New UNT head coach Tony Benford made sure of that when he arranged for noted sports psychologist Dr. Joe Carr to put his players through a three-day program designed to improve the Mean Green’s team chemistry.
UNT began the program Friday.
“My job is to get the players to make sacrifices for the sake of the team,” Carr said.“The teams that win are usually the ones that make the most sacrifices. The teams that lose are the ones that do what they want to do. If we can get these guys to develop some blind trust and buy into [Benford’s] principles, they are going to outplay a lot of people. They are playing for something else, and that is for each other.”
Benford has worked with Carr throughout his coaching career, including last season when he was an assistant coach at Marquette.
Carr helped establish the NBA’s rookie orientation program and works with multiple teams in both the NBA and in the college ranks.
Carr will follow UNT throughout the season and make multiple follow-up visits.
Benford said that the mental aspect of the game and developing team chemistry are always vital and could be even more important for UNT as it makes the transition to a new coaching staff. Former UNT head coach Johnny Jones left after last season to take over as the head coach at LSU.
Since taking over as head coach in April, Benford has been trying to put his stamp on what has been a highly successful team that has averaged 21 wins over the last six seasons.
The NCAA rule that went into effect this year allowing teams to have limited practices over the summer helped Benford reach that goal.
“We did make some progress,” Benford said. “What really helped is that we have a great coaching staff with coach [Rob] Evans, coach [Bart] Lundy, coach [David] Anwar and Jeff Luster. We have a lot of experience and were able to build that trust with the players. That was huge.”
UNT returns its top seven scorers from a team that lost to Western Kentucky in the final of the Sun Belt Conference tournament.
Benford and his staff had to gain those players’ trust while incorporating a few new recruits who are expected to play key roles, including center Keith Coleman and point guard P.J. Hardwick.
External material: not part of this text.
# A fitted model's guesses for materials that may not exist (not first-principles results)

With ML-r2SCAN+rVV10 with HSE06 band edges, we obtain for a NbB2(10-11) contact to Nd2O3(0001) (remark: this method failed a lab check; 4f levels left out) a Φ_Bn of 1.9 eV.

“We got to know coach personally and how coach wants us to work,” Hardwick said. “We also got to know the system a little better and what our players can and can’t do. It’s been great. We have great chemistry. We are all like brothers.”
Hardwick is competing for playing time at point guard. Coleman could have an even bigger role. Benford added the 6-foot-10 center largely to fill the void in UNT’s roster created after post players Kedrick Hogans and Alonzo Edwards graduated following last season.
“The new guys are fitting in very well,” Mitchell said. “We are going to need everyone to go far in the [NCAA] tournament. They are all great players.”
Benford felt much better about how those players fit, not only with each other but also with a new staff after having some extra time to work with them over the summer.
“As a first-time head coach, it helped,” Benford said of having summer workouts. “We were able to work on the fundamentals — shooting, dribbling and passing — while also establishing our culture and how we are going to work every day. We are going to be the toughest team every time we step on the floor, and we are going to defend people. I wanted to put my imprint on how we are going to do things.”
Also Friday, UNT began working on developing the chemistry that will be critical to reaching its goals in the fall.
“This is a really special group,” Benford said. “We are a talented team with a talented upperclassmen group and a talented underclassmen group. Our job is to make sure that we have one unit and are close. That is why I brought Dr. Carr here, to work on the mental aspect of the game. He will talk about sacrificing and being coachable. We will have to sacrifice if we are going to have success.”